As to **delete-range** operation, we use a custom algorithm running in ``O(k + log n)`` time, where ``k`` is the number
of items deleted (and returned) and ``n`` is the initial size of the tree. `Detailed description <delete_range.md>`_.
 
An exhaustive automated test for **delete-range** has been written and is found in ``lib.rs``. I have tested all trees
up to the size n=10. All the other supported operations have been tested extensively for every variation of the tree (we
use slightly different algorithms for IntervalTree and for the filtered variants). In general, I feel the quality is
already pretty good. If you find any bugs, please open an issue.

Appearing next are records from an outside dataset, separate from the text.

## LaMg4Ba3 in P4/mmm, tetragonal, Ca substituting for La (Ca(La)), sublattice concentration 1/4
r²SCAN results
unit-cell parameter a: 4.247 Å
c-axis length: 17.34 Å
average nearest-neighbor distance at the 8-coordinate dopant site: 3.455 Å
change in cell volume per atom: 0.258 %

## CaPd6As4 in P-6m2
TM results
average DOS within approximately ±0.4 eV of the Fermi level: 0.534 states/eV per atom

## Cd2Pb8SeS5Te4 in Cm, monoclinic
HSE12 results
remark: doubtful: it includes the strain energy of another functional's geometry
Pb4CdSe3Te2–Pb4CdS3Te2 mixing energy (R-3m endmembers as reference): -1.078 meV per atom

## Sc4IrCu2In in R-3m, neutral Ir vacancy, 32-atom cell
SOGGA results
average DOS within approximately ±0.4 eV of the Fermi level: 0.747 states/eV per atom

## NbTi2Sb, slab model of the (110) surface, ~10 Å thick, indexed on the ordered crystal's axes, outermost Sb replaced by P
HSE06 results
vacuum work function: 3.99 eV

## (010)-oriented KRbC2 surface in Pnma, orthorhombic, 5.7-Å-thick slab
r2SCAN+D3(BJ)-ATM results
ionization potential: 3.49 eV

## (110)-oriented NiK2O2 surface in I4/mmm, tetragonal, 11.1-Å-thick slab
HISS results
magnetic moment: 0.40 μ_B/atom

## Ag2Pt3, slab model of the (0001) surface, roughly 12 Å in thickness, outermost Pt sites occupied by Ni
r²SCAN results
magnetic moment: 0.32 μ_B/atom

## Heusler AlCo2Ti, Ta substituting for Co (Ta(Co)), with 12.5% tantalum
r²SCAN results
remark: doubtful
total magnetization of the cell: 6.02 μ_B

## (11-20)-oriented Ni2BaGe surface in R-3m, rhombohedral, 8.2-Å-thick slab
HSE06 results
computed Eg: 0.00 eV

## Pd2PtFe9 in P-3m1, trigonal
PBEsol+DMFT results
maximum long-time d-shell magnetic moment in the paramagnetic phase: 2.081 μ_B
max. instantaneous d moment: 2.532 μ_B

## Rh5InAl4 in P4/mmm, Zn substituting for Al (site 1 of 2), 1 in 16
rev-vdW-DF2 results
remark: doubtful: it includes the strain energy of another functional's geometry
substitution energy E_sub: 1.09 eV

## C7NH3S in P1, triclinic
optB88-vdW results
remark: doubtful: this method may have relaxed the cell to another structure than the given one
computed Eg: 1.43 eV

## (010)-oriented AlCo2Zr2 surface in Immm, orthorhombic, 10.4-Å-thick slab
EAM (force field) results
surface energy σ: 1.55 J/m2

## (010)-oriented La3NPBi surface in P21/m, monoclinic, 4.3-Å-thick slab
PBEsol results
surface energy σ: 0.78 J/m2

## Sc6PtTe2 in P31m, neutral Sc vacancy (12-fold site), 27-atom cell
r²SCAN results
average nearest-neighbor outward relaxation at the defect site: -0.090 Å
largest displacement of a host atom: 0.315 Å

## Al2GaSc2N5 in Imm2, orthorhombic, neutral Ga vacancy defect (v(Ga)), periodic cell with 50 atoms
HISS results
computed HOMO-LUMO energy gap ΔEHL: 0.871 eV
total magnetization of the cell: 3 μ_B
largest single-site spin moment (m_max): 0.686 μ_B

## (10-10)-oriented PdRhAs surface in P-62m, hexagonal, 5.6-Å-thick slab
r2SCAN+D3(BJ) results
surface energy σ: 1.93 J/m2

## Rh2SmB2C in I4/mmm, tetragonal
PBEsol+U results
average DOS within approximately ±0.2 eV of the Fermi level: 0.402 states/eV per atom
spin polarization P close to the Fermi level: 5.52 %
largest single-site spin moment (m_max): 5.062 μ_B

## paramontroseite vanadium dioxide in Pnma, orthorhombic, Ru substituting for vanadium (Ru(V)), with 12.5% ruthenium
MS-B86bl results
remark: doubtful
average DOS within approximately ±0.4 eV of the Fermi level: 0.356 states/eV per atom
spin polarization P close to the Fermi level: 89.38 %
total magnetization of the cell: 5.002 μ_B
largest single-site spin moment (m_max): 1.179 μ_B

## AgPtLa2Mg4 in Amm2, orthorhombic, neutral La vacancy defect (v(La)) (next to 3 Ag and 10 Mg), periodic cell with 32 atoms
r²SCAN results
average DOS within approximately ±0.4 eV of the Fermi level: 0.564 states/eV per atom

## (101)-oriented AlNiHf4 surface in P4/mcc, tetragonal, 4.1-Å-thick slab
r²SCAN results
average DOS within approximately ±0.2 eV of the Fermi level: 0.852 states/eV per atom

## (100)-oriented ZnNiCoTi surface in I-4m2, tetragonal, 7.7-Å-thick slab
SCAN+rVV10 results
remark: doubtful: it includes the strain energy of another functional's geometry
surface energy σ: 2.65 J/m2

## LaIrGe in P213, (001) surface, 12.9 Å film
r²SCAN results
surface energy σ: 1.32 J/m2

The library has been optimized for speed based on profiling. A significant amount of unsafe code is employed. Every
occurrence of unsafe code has been carefully reviewed, most have been annotated with comments elaborating on safety.

-----
Usage
-----

As a library
------------
| Add to your Cargo.toml:
|
|     ``[dependencies]``
|     ``teardown_tree = "0.6.6"``
|

| And to your crate's root:
|
|     ``extern crate teardown_tree;``

To run the benchmarks
---------------------
1. Install Rust and Cargo (any recent version will do, stable or nightly).
2. ``git clone https://github.com/kirillkh/rs_teardown_tree.git``
3. ``cd rs_teardown_tree/benchmarks``
4. ``cargo run --release``



-----------
Performance
-----------

Complexity
----------

All query and delete operations work in `O(k + log n)` time, where `k` is the number of items queried/deleted/returned
and ``n`` is the initial size of the tree. Note that if you have already deleted ``m`` items, the next `delete_range`
operation will still take `O(n)`, not `O(n-m)` time as in many other data structures. However, this distinction only
matters in practice when `delete`'s are interspersed with `insert`'s, and `TeardownTree` does not support `insert`'s.

The amount of memory consumed by a `TeardownTree` built with `n` items, each of size ``s`` is ``n*s + n + 2*log_2(n) + z``
bytes, where `z` is a small constant. (The first term is the size of an array holding just your data; the second -- of an array of flags
that are unset for removed items; the third -- of two auxiliary arrays used internally by the `delete_range` algorithm).


Benchmarks
----------

.. image:: benchmarks/ds_full_refill_teardown_1000.png
    :alt: TeardownTree vs other data structures: full refill/teardown cycle in bulks of 1000
    :align: center

The first set of benchmarks compares ``TeardownTree::delete_range()`` against:

1. ``BTreeSet::remove()`` in Rust's standard library
2. |treap|_
3. |splay|_
4. ``TeardownSet::delete()``, which deletes a single element

.. |treap| replace:: ``Treap``
.. _treap: https://github.com/kirillkh/treap-rs

.. |splay| replace:: ``SplayTree``
.. _splay: https://github.com/kirillkh/splay-rs

I made straightforward modifications to ``Treap`` and ``SplayTree`` in order to add support for **delete_range**, however
``BTreeSet`` lacks an equivalent operation (it has an ``O(log n)`` ``split``, but not ``merge``, see
`Rust #34666 <https://github.com/rust-lang/rust/issues/34666>`_), therefore ``BTreeSet::remove()`` is used instead.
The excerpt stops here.